Ken Robinson - How to Escape Education's Death Valley
Geoffrey Canada - Our failing schools. Enough is enough!
And for even more - TED Talks About Education

And this interesting interview with Mike Rowe from Real Time with Bill Maher 


  1. If you haven't already seen it, check out an awesome documentary on the US school system called "Waiting for Superman".

    1. I'm definitely going to have to check that out!

  2. The school system here is pretty terrible overall: teachers should be paid what movie stars make. Seriously. My grandma taught special ed (ie the disciplinary cases) in a small country school for most of her career: even the most unruly high schoolers respect her because she's terrifyingly calm and firm. Ha. But she told me once that teaching has changed so significantly since she started (50 years ago) that only people "called" to teaching should do it. She equates it with a religious calling, because there's SO much crap involved that has nothing to do with teaching kids.

    Oh, and my husband gives me all sorts of crap every summer in August: I LOVE LOVE LOVE school supply season, even though I haven't been in school for ages. I love www.thegreatcourses.com because I can buy college classes on DVD when I have time to learn more. :)

    1. Totally agree, I knew people when I was in University that were applying to Teachers College because they had a Liberal Arts degree and didn't know what else to do with it so they decided to become teachers even though they didn't really have any desire to become one, it was like the profession by default.

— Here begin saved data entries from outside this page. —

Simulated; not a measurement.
{"formula": "NbS2I2", "space_group": "C2/m", "property": "electric field gradients and quadrupole couplings", "method": {"name": "r²SCAN+rVV10", "program": "dft", "known_error": "In our tests on 74 crystals, 83 quadrupole couplings of various elements lay typically 10% from the measured ones, and within 25% four times in five, though small ones can be far off."}, "notes": ["The gradients are for atoms at rest. Vzz is the tensor's principal value of largest size. A coupling is the size of eQVzz/h, for the isotope's tabulated quadrupole moment Q (Stone, IAEA, INDC(NDS)-0833, 2021). A site's number counts its element's sites in the structure's order.", "Spin–orbit coupling is left out, which can move the gradients at and beside I. In our tests it moved some heavy elements' by next to nothing, and Bi's in Bi₂Se₃ by over half.", "The remaining notes are on the crystal's structure and ground state.", "The gap in r²SCAN+rVV10 is typically 20 to 30% too narrow, by our tests."], "values": {"sites": {"Nb": {"Vzz_1e21_V_per_m2": 6.99, "asymmetry": 0.15, "isotope": "93Nb", "quadrupole_coupling_size_MHz": 54.1, "highest_NQR_line_MHz": 9.0}, "S1": {"Vzz_1e21_V_per_m2": 17.4, "asymmetry": 0.15, "isotope": "33S", "quadrupole_coupling_size_MHz": 29.2, "highest_NQR_line_MHz": 14.6}, "S2": {"Vzz_1e21_V_per_m2": 18.8, "asymmetry": 0.13, "isotope": "33S", "quadrupole_coupling_size_MHz": 31.6, "highest_NQR_line_MHz": 15.9}, "I": {"Vzz_1e21_V_per_m2": -40.8, "asymmetry": 0.71, "Vzz_axis": "at 89° to its shortest bond (to Nb)", "isotope": "127I", "quadrupole_coupling_size_MHz": 678, "highest_NQR_line_MHz": 188}}}, "structure": {"cell": {"a": 7.127, "b": 11.694, "c": 7.342, "beta": 108.71}, "sites": [["Nb", "4g", 0, 0.1216, 0], ["S", "4i", 0.1228, 0, 0.2932], ["S", "4i", 0.299, 0, 0.1261], ["I", "8j", 0.2422, 0.1979, 0.7618]], "relaxed_in": "r²SCAN+rVV10", "starting_structure": "a calculated one, made by putting other elements into a structure from the Materials Project or the Crystallography Open Database and relaxing it with the learned potential PET-OMat"}, "ground_state": {"method": "r²SCAN+rVV10", "program": "dft", "energy_above_hull_meV_per_atom": 0, "magnetic_order": "none"}, "notes_on_the_results": {"notes": ["By Löwdin's projections, I's p orbital along the axis of Vzz holds 1.92 electrons, and the two across it 1.65 each on average. These counts move charge from anions to cations, so they compare only between sites with like neighbours, and to about 0.03 electron. In our tests such counts followed large changes of a gradient, but not always those of about 10%."]}, "run_times": {"this_property": ["r²SCAN+rVV10 single point with electric field gradients (10 atoms, 160 k-points): 8 s on 16 vCPUs (Intel Xeon).", "r²SCAN+rVV10 single point (10 atoms, 160 k-points): 22 s on 16 vCPUs (Intel Xeon).", "Together these used 8.0 vCPU-minutes."]}}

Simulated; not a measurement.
{"formula": "MnAu8In2", "space_group": "Immm", "property": "Bader charges", "method": {"name": "r²SCAN, with Bader's analysis of the density", "program": "our DFT code", "known_error": "In our tests on over 100 crystals, our DFT code's and VASP's mean charges of an element differed by 0.01 e in the median, and by about 0.3 e at most, in perchlorates, where our DFT code's match a calculation with all the electrons."}, "notes": ["Sites are numbered by element in the order of the structure's list, and are given only where an element's atoms differ by 0.05 e or more.", "A Bader charge is not an oxidation state: in a salt it's usually smaller, and in an alloy it also counts how the atoms share the space.", "Our own script averages the atoms' charges, and gives any maximum of the density on a bond between two like atoms of a non-metal or metalloid to those atoms.", "Electrons between the atoms, as in an electride, count as an atom's unless the density has a maximum there.", "The values leave out spin–orbit coupling.", "The remaining notes are on the crystal's structure and ground state.", "r²SCAN can give a metal moments that are too large, or that the real one lacks, and can choose the wrong order."], "caution": "The crystal's structure or ground state is in some doubt; see the notes after the results.", "values": {"mean_charges_e": {"Mn": 1.09, "Au": -0.35, "In": 0.86}, "charges_of_unlike_sites_e": {"Au1": -0.42, "Au2": -0.34, "Au3": -0.32}, "mean_basin_volumes_Å3": {"Mn": 11.1, "Au": 20.0, "In": 17.8}}, "structure": {"cell": {"a": 4.022, "b": 8.47, "c": 12.135}, "sites": [["Mn", "2a", 0, 0, 0], ["Au", "4h", 0, 0.2647, 0.5], ["Au", "4j", 0.5, 0, 0.1729], ["Au", "8l", 0, 0.2521, 0.1626], ["In", "4i", 0, 0, 0.3576]], "relaxed_in": "r²SCAN", "starting_structure": "a calculated one from the Alexandria database"}, "ground_state": {"method": "r²SCAN", "program": "our DFT code", "energy_above_hull_meV_per_atom": 16, "magnetic_order": "ferromagnetic", "kind_of_order_is_decided_in_this_method": false}, "notes_on_the_results": {"notes": ["The remaining notes are on the crystal's structure and ground state.", "The crystal's relaxation moved far from the starting structure.", "The magnetic order is undecided, since the lowest states are too close to rank with confidence."]}, "run_times": {"this_property": ["Our DFT code, r²SCAN single point with Bader charges (11 atoms, 432 k-points, spin-polarised): 30 s on 16 vCPUs (AMD EPYC)."]}}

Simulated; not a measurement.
{"formula": "AgPdCl6", "space_group": "C2/c", "property": "a calculation that gave no result", "of": {"calculation": "magnetocrystalline anisotropy", "settings": {"functional": "r2SCAN", "self-consistent": false}}, "method": {"name": "magnetocrystalline anisotropy, for the crystal as relaxed in r²SCAN+rVV10", "program": "dft"}, "notes": ["The remaining notes are on the crystal's structure and ground state.", "Without a U, the gap in r²SCAN+rVV10 of a compound with moments on an open d shell can be several times too narrow.", "r²SCAN+rVV10 can choose the wrong magnetic order, or give one to a crystal that really has none."], "structure": {"cell": {"a": 6.478, "b": 10.59, "c": 11.12, "beta": 93.81}, "sites": [["Ag", "4e", 0, 0.0012, 0.25], ["Pd", "4e", 0, 0.3354, 0.25], ["Cl", "8f", 0.1477, 0.1768, 0.3771], ["Cl", "8f", 0.1439, 0.4875, 0.3773], ["Cl", "8f", 0.2077, 0.1654, 0.8623]], "relaxed_in": "r²SCAN+rVV10", "starting_structure": "a guess, made by putting other elements into another crystal's structure, and relaxing or resizing it with learned potentials"}, "ground_state": {"method": "r²SCAN+rVV10", "program": "dft", "energy_above_hull_meV_per_atom": 0, "magnetic_order": "antiferromagnetic"}, "notes_on_the_results": {"notes": ["The anisotropy is not settled, since second variation couldn't be solved, and self-consistent runs alone aren't made for an order of so low a symmetry. The finest k-mesh has 42 points, with a smearing of 0.05 eV."]}, "run_times": {"this_calculation": ["r²SCAN single point with force-theorem magnetic anisotropy, stopped by an error (16 atoms, 42 k-points, spin-polarised): 42 s on 16 vCPUs (AMD EPYC).", "r²SCAN single point (16 atoms, 42 k-points, spin-polarised): 3.0 min on 4 vCPUs (Intel Xeon).", "pymatgen, Ewald sums of magnetic dipoles: 1 s on 4 vCPUs (AMD EPYC).", "Together these used 23 vCPU-minutes."]}}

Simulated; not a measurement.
{"formula": "Rb2LaYTe4", "space_group": "P2/m", "property": "band gap", "method": {"name": "HSE06, without phonons or spin–orbit coupling, but for the values that name the coupling", "program": "dft", "known_error": "In our tests on 150 semiconductors to which it gave 1 to 4 eV, HSE06 missed the measured gap by 0.3 eV on average, and was up to about 1 eV too narrow in ionic ones."}, "notes": ["The change that spin–orbit coupling makes to the gap is from HSE06 made self-consistent with it.", "In our tests on 16 gaps under 4 eV, HSE06 with the coupling was 0.2 eV narrower than measured on average, and it can be 1 eV narrower in an ionic crystal.", "Coordinates of k are in the reciprocal axes of the conventional cell."], "structure": {"cell": {"a": 7.973, "b": 4.599, "c": 8.839, "beta": 107.45}, "sites": [["Rb", "1a", 0, 0, 0], ["Rb", "1e", 0.5, 0.5, 0], ["La", "1f", 0, 0.5, 0.5], ["Y", "1g", 0.5, 0, 0.5], ["Te", "2m", 0.2464, 0, 0.7082], ["Te", "2n", 0.2752, 0.5, 0.2964]], "relaxed_in": "r²SCAN+rVV10", "starting_structure": "a calculated one from the Alexandria database"}, "values": {"band_gap_eV": 2.08, "gap_type": "indirect, but nearly direct", "valence_top_at": "Γ", "conduction_bottom_at": "zone-boundary point k = (0.5, 0.5, −0.5)", "least_direct_gap_eV": 2.1, "least_direct_gap_at": "Γ", "band_gap_with_spin_orbit_eV": 1.78, "least_direct_gap_with_spin_orbit_eV": 1.8}, "ground_state": {"method": "r²SCAN+rVV10", "program": "dft", "energy_above_hull_meV_per_atom": 7, "band_gap_eV": 1.75, "band_gap_with_spin_orbit_eV": 1.49, "magnetic_order": "none"}, "run_times": {"this_property": ["HSE06 single point with band energies, 2 runs (8 atoms): 12 s (45 k-points, bands at 5 k-points) and 15 s (12 k-points, bands at 1 k-point) on 16 vCPUs.", "HSE06+SOC single point with band energies (8 atoms, 12 k-points, bands at 1 k-point): 86 s on 16 vCPUs (Intel Xeon).", "Together these used 30 vCPU-minutes."]}}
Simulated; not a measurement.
{"formula": "BaHgGa2Cl8", "space_group": "R-3", "property": "effective masses", "method": {"name": "r²SCAN+rVV10 without spin–orbit coupling or phonons, as the bare bands' conductivity masses, averaged over each edge's carriers at 300 K", "program": "The DFT code and BoltzTraP2 26.3.1", "known_error": "We have no test on bands as narrow as its holes', whose masses depend strongly on the functional, and whose real carriers often hop as small polarons, while in our tests the electrons' masses of 12 semiconductors were 8% off HSE06's."}, "notes": ["A carrier's mass is the harmonic mean over directions.", "The distance to the next band is the least at one k-point, among the states within 0.1 eV of the edge.", "Values are capped at 50 mₑ. A heavier mass is only rough, and the interpolation's noise can make it far too light.", "Coordinates of k are in the reciprocal axes of the conventional cell.", "The remaining notes are on the crystal's structure and ground state.", "The gap of a halide in r²SCAN+rVV10 is typically 25 to 35% too narrow, by our tests."], "caution": "The crystal's structure or ground state is in some doubt; see the notes after the results.", "values": {"electron_mass_mₑ": 1.0, "electron_masses_by_direction_mₑ": {"in the ab plane": 0.9, "along c": 1.3}, "electron_density_of_states_mass_mₑ": 1.0, "effective_density_of_conduction_states_at_300_K_per_cm3": 2.5e+19, "conduction_bottom_at": "Γ", "distance_to_the_next_conduction_band_eV": 0.37, "hole_mass_mₑ": 9.3, "hole_masses_by_direction_mₑ": {"in the ab plane": 6.3, "along c": "over 50"}, "hole_density_of_states_mass_mₑ": 15, "effective_density_of_valence_states_at_300_K_per_cm3": 1.5e+21, "valence_top_at": "zone-boundary point k = (0.5, 0, 0.5)", "distance_to_the_next_valence_band_eV": 1.97}, "structure": {"cell": {"a": 6.661, "c": 27.586}, "sites": [["Ba", "3a", 0, 0, 0], ["Hg", "3b", 0, 0, 0.5], ["Ga", "6c", 0, 0, 0.2395], ["Cl", "6c", 0, 0, 0.1625], ["Cl", "18f", 0.0059, 0.3924, 0.9382]], "relaxed_in": "r²SCAN+rVV10", "starting_structure": "a calculated one from the Alexandria database"}, "ground_state": {"method": "r²SCAN+rVV10", "program": "dft", "energy_above_hull_meV_per_atom": 74, "magnetic_order": "none"}, "notes_on_the_results": {"notes": ["Holes, whose edge lies at the zone-boundary point k = (0.5, 0, 0.5): 6.33 mₑ in the ab plane and 150 along c, with a harmonic mean of 9.30. Their density-of-states mass, with all bands and valleys, is 15.3 mₑ. At the edge's own wavevector, the next band lies 2.04 eV lower. Among the states within 0.1 eV of the edge, that vertical distance falls to about 1.97 eV.", "The remaining notes are on the crystal's structure and ground state.", "The crystal's relaxation moved far from the starting structure.", "The crystal's strongest bonds, judged by their lengths, formed layers before its relaxation, and now form a three-dimensional network."]}, "run_times": {"this_property": ["r²SCAN+rVV10 single point with band energies, 5 runs (12 atoms, 32 k-points): from 7 s (bands at 134 k-points) to 36 s (bands at 320 k-points) on 16 vCPUs (Intel Xeon), summing to 96 s.", "BoltzTraP2, band interpolation and Boltzmann transport (12 atoms, 3 bands, 400 irreducible k-points): 3 s on 4 vCPUs (AMD EPYC).", "Together these used 26 vCPU-minutes."]}}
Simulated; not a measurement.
{"formula": "Sc3CoIn2", "space_group": "P4/mmm", "property": "magnetic ground state among collinear orders", "method": {"name": "r²SCAN", "program": "dft", "known_error": "On metals of V to Ni other than oxides and halides in our tests, it told rightly whether a magnet has a net moment or is an antiferromagnet in 82 of 96, made strong magnets' net moments 14% too large on average, and gave moments to 13 of 22 that have no magnetic order. Its competing phases and elements may have used any of our builds. Put on one zero, their energies agreed within 0.13 meV per atom in nine of ten, but about one magnetic run in fifty ended in another state."}, "notes": ["The moments are spins alone, and a site's is that within a sphere whose radius is about 0.4 of its atom's shortest bond.", "A label such as Sc1 counts that element's sites, in the structure's order.", "The polarisation is averaged over about 0.1 eV.", "Moments that are too large can reverse the polarisation's sign, as they do in iron.", "r²SCAN puts the magnetic metals Cr, Fe and Co too low in energy beside many of their compounds, so one that has been made can seem unstable, most of all where that element is among its competing phases.", "In our tests r²SCAN made most magnetic metals' net moments too large, a few by over half. A weak moment can be several times too large, and even a large one may not be real."], "caution": "Some of these results are doubtful; see the notes after them.", "values": {"magnetic_order": "ferrimagnetic", "kind_of_order_is_decided_in_this_method": true, "net_moment_μB_per_formula_unit": 0.47, "magnetisation_T": 0.045, "site_moments_μB": {"Sc1": 0.34, "Sc2": [0.12, -0.12], "Co": [1.61, -1.61], "In": [0.01, -0.01]}, "spin_polarisation_at_fermi_level_percent": 18, "list_of_orders": [{"order": "the ground state's order (spins opposed in none of the Co–Co pairs at 3.28 Å, none at 4.64 Å and all at 11.24 Å)", "energy_meV_per_magnetic_atom": -11.2}, {"order": "parallel spins", "energy_meV_per_magnetic_atom": 0}, {"order": "spins opposed in half of the Co–Co pairs at 3.28 Å, all at 4.64 Å and none at 11.24 Å", "energy_meV_per_magnetic_atom": 78}, {"order": "spins opposed in half of the Co–Co pairs at 3.28 Å, all at 4.64 Å and all at 11.24 Å", "energy_meV_per_magnetic_atom": 84}, {"order": "spins opposed in all of the Co–Co pairs at 3.28 Å, none at 4.64 Å and all at 11.24 Å", "energy_meV_per_magnetic_atom": 142}]}, "structure": {"cell": {"a": 3.292, "c": 11.169}, "sites": [["Sc", "1a", 0, 0, 0], ["Sc", "2g", 0, 0, 0.3664], ["Co", "1d", 0.5, 0.5, 0.5], ["In", "2h", 0.5, 0.5, 0.183]], "relaxed_in": "r²SCAN", "starting_structure": "a guess, made by putting other elements into another crystal's structure, and relaxing or resizing it with learned potentials"}, "ground_state": {"method": "r²SCAN", "program": "dft", "energy_above_hull_meV_per_atom": 1}, "notes_on_the_results": {"notes": ["By their coarse meshes of k-points, the list's energies can be several meV off.", "Spins are parallel out to 10.41 Å, and opposed in all of the Co–Co pairs at 11.17 Å and in all at 11.64 Å.", "This is the lowest state found from eight collinear starts. The list's distances and energies, per Co, are from rougher runs with fewer k-points, on the structure relaxed from parallel spins. With the two compared states relaxed and with the full k-points, this state lies 12.0 meV per Co below parallel spins. The list leaves out further states, from +89 up."]}}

    2. You definitely hear a lot of people who "fall back" on teaching. I love how in that audio clip the guy is like "Well, if all else fails I can fall back on my dream job".

      I agree that teachers are supremely underpaid for the amount of real time work that they put in. Between: grading homework and tests; developing lesson plans; taking classes on their own to keep up their certifications; parent-teavher conferences and meetings... the list goes on and on.

      It really does require a person to have a real love for it because of all they're expected to do!

  3. I don't get the whole "return to school in August" thing. We go back in September (no way Canadians are giving up the summer!)

    Each province has it's own education system and unfortunately perhaps they're not as supported as they should be.

    I, too, would totally move to a Scandinavian socialist country. 'Cause socialism's my thing.

    1. Ahhh I used to be so jealous of my cousins in Wisconsin because they always used to start back in VERY late August or early September. It seems that every year though the schools in our area are moving closer and closer to year-round schooling.

      And of course you Canadians aren't going to give yo your summers - you have hell for winter! ;-p

      Do you know if your central government dictates any of the curriculum at your schools?

      And Switzerland is actually very Democratic - more so than the US. Citizens vote on many of the laws that the central government wants to put into place.

      But yes, Socialism in theory is pretty rad. If only this world were Utopian and didn't thrive on greed!

  4. Oofta! This is the last time I post comments from my phone. Sorry for all the typos up there!